Jul 09 2008 Peter Elstob
European's finance ministers yesterday reviewed the progress towards implementing Ecofin's "road map" on market transparency and the role of rating agencies in the wake of the past year's turmoil. They stressed that if market confidence is to return banks must make "prompt and full disclosure" of their exposures to distressed assets and off-balance-sheet vehicles, as well as of their write-downs and losses. The upcoming mid-year results will therefore need to be "as comprehensive, legible and comparable as possible," they said.
Ecofin backed two recent reports from the Committee of European Banking Supervisors; on banks' transparency in relation to business and products affected by the turmoil, and on the valuation of complex and illiquid financial instruments. It also called on banks to follow CEBS's guidance on disclosure practices, asked CEBS and the individual national supervisors to monitor their implementation when mid-year results are published, and to report back to Ecofin in November. CEBS is due to review its disclosure recommendations next year, within the scope of pillar three of the Capital Requirements Directive.
As expected, Ecofin welcomed the industry initiatives to improve the transparency of both the primary and secondary securitisation markets, asking the European Commission to monitor their implementation closely, and to report back in early September.
On rating agencies, Ecofin said that addressing concerns about the transparency of the rating processes, risk of conflicts of interest related to CRAs' remuneration models, and about accountability and the quality of ratings was "of high importance". It backed the Financial Stability Forum's recommendations (PDF), including differentiated ratings (which have met with resistance from the agencies), and improved information on the risk characteristics of structured products.
The ministers also backed the International Organisation of Securities Commissions' revision of its Code of Conduct (PDF) — which they described as the "minimum benchmark" for addressing concerns about CRAs' role in structured finance — and the reports by the Committee of European Securities Regulators and the European Securities Markets Expert Group (PDF), which both proposed stronger oversight of CRAs.

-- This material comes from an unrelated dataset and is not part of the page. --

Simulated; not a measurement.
{"formula": "Cs4Y2O4(O2)", "space_group": "C2/m", "property": "electric field gradients and quadrupole couplings", "method": {"name": "r²SCAN", "program": "dft", "known_error": "In our tests on 74 crystals, 83 quadrupole couplings of various elements lay typically 10% from the measured ones, and within 25% four times in five, though small ones can be far off."}, "notes": ["The gradients are for atoms at rest. Vzz is the tensor's principal value of largest size. A coupling is the size of eQVzz/h, for the isotope's tabulated quadrupole moment Q (Stone, IAEA, INDC(NDS)-0833, 2021). A site's number counts its element's sites in the structure's order.", "The remaining notes are on the crystal's structure and ground state.", "The gap in r²SCAN is typically 20 to 30% too narrow, by our tests."], "caution": "Some of these results are doubtful; see the notes after them.", "values": {"sites": {"Cs1": {"Vzz_1e21_V_per_m2": -20.8, "asymmetry": 0.93, "isotope": "133Cs", "quadrupole_coupling_size_MHz": 1.73, "highest_NQR_line_MHz": 0.336}, "Cs2": {"Vzz_1e21_V_per_m2": 20.7, "asymmetry": 0.03, "isotope": "133Cs", "quadrupole_coupling_size_MHz": 1.72, "highest_NQR_line_MHz": 0.368}, "Cs3": {"Vzz_1e21_V_per_m2": -16.5, "asymmetry": 0.66, "isotope": "133Cs", "quadrupole_coupling_size_MHz": 1.37, "highest_NQR_line_MHz": 0.28}, "Y": {"Vzz_1e21_V_per_m2": -6.86, "asymmetry": 0.53}, "O1": {"Vzz_1e21_V_per_m2": 29.8, "asymmetry": 0.2, "Vzz_axis": "towards a neighbouring O", "isotope": "17O", "quadrupole_coupling_size_MHz": 18.4, "highest_NQR_line_MHz": 5.48}, "O2": {"Vzz_1e21_V_per_m2": 1.01, "asymmetry": 0.49, "Vzz_axis": "at 63° to its shortest bond (to Y)", "isotope": "17O", "quadrupole_coupling_size_MHz": 0.623, "highest_NQR_line_MHz": 0.179}}}, "structure": {"cell": {"a": 6.345, "b": 12.085, "c": 6.978, "beta": 105.41}, "sites": [["Cs", "2a", 0, 0, 0], ["Cs", "2d", 0, 0.5, 0.5], ["Cs", "4g", 0, 0.3387, 0], ["Y", "4h", 0, 0.1923, 0.5], ["O", "4i", 0.0619, 0, 0.6079], ["O", "8j", 0.2429, 0.2061, 0.3072]], "relaxed_in": "r²SCAN", "starting_structure": "a calculated one from the Alexandria database"}, "ground_state": {"method": "r²SCAN", "program": "dft", "energy_above_hull_meV_per_atom": 72, "magnetic_order": "none"}, "notes_on_the_results": {"notes": ["By Löwdin's projections, O1's p orbital along the axis of Vzz holds 1.04 electrons, and the two across it 1.81 each on average; O2's p orbital along the axis of Vzz holds 1.65 electrons, and the two across it 1.66 each on average. These counts move charge from anions to cations, so they compare only between sites with like neighbours, and to about 0.03 electron. In our tests such counts followed large changes of a gradient, but not always those of about 10%.", "Where the asymmetry is near 1, Vzz's sign and axis say little."]}, "run_times": {"this_property": ["r²SCAN single point with electric field gradients (12 atoms, 160 k-points): 10 s on 4 vCPUs (AMD EPYC).", "r²SCAN single point (12 atoms, 160 k-points): 11 s on 4 vCPUs (AMD EPYC).", "Together these used 84 vCPU-seconds."]}}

They agreed with the commission's view, as voiced in a recent speech by internal market commissioner Charlie McCreevy, that the steps beyond the IOSCO code that CRAs had taken to address concerns about their governance and transparency were insufficient, and that "regulatory changes" might be needed. They also supported, "without prejudice to consideration of its practical application", the commission's idea for an EU registration system for CRAs. The ministers also backed "an enhanced European approach", which appears to be code for facilitating the establishment of a CRA that is not US-owned.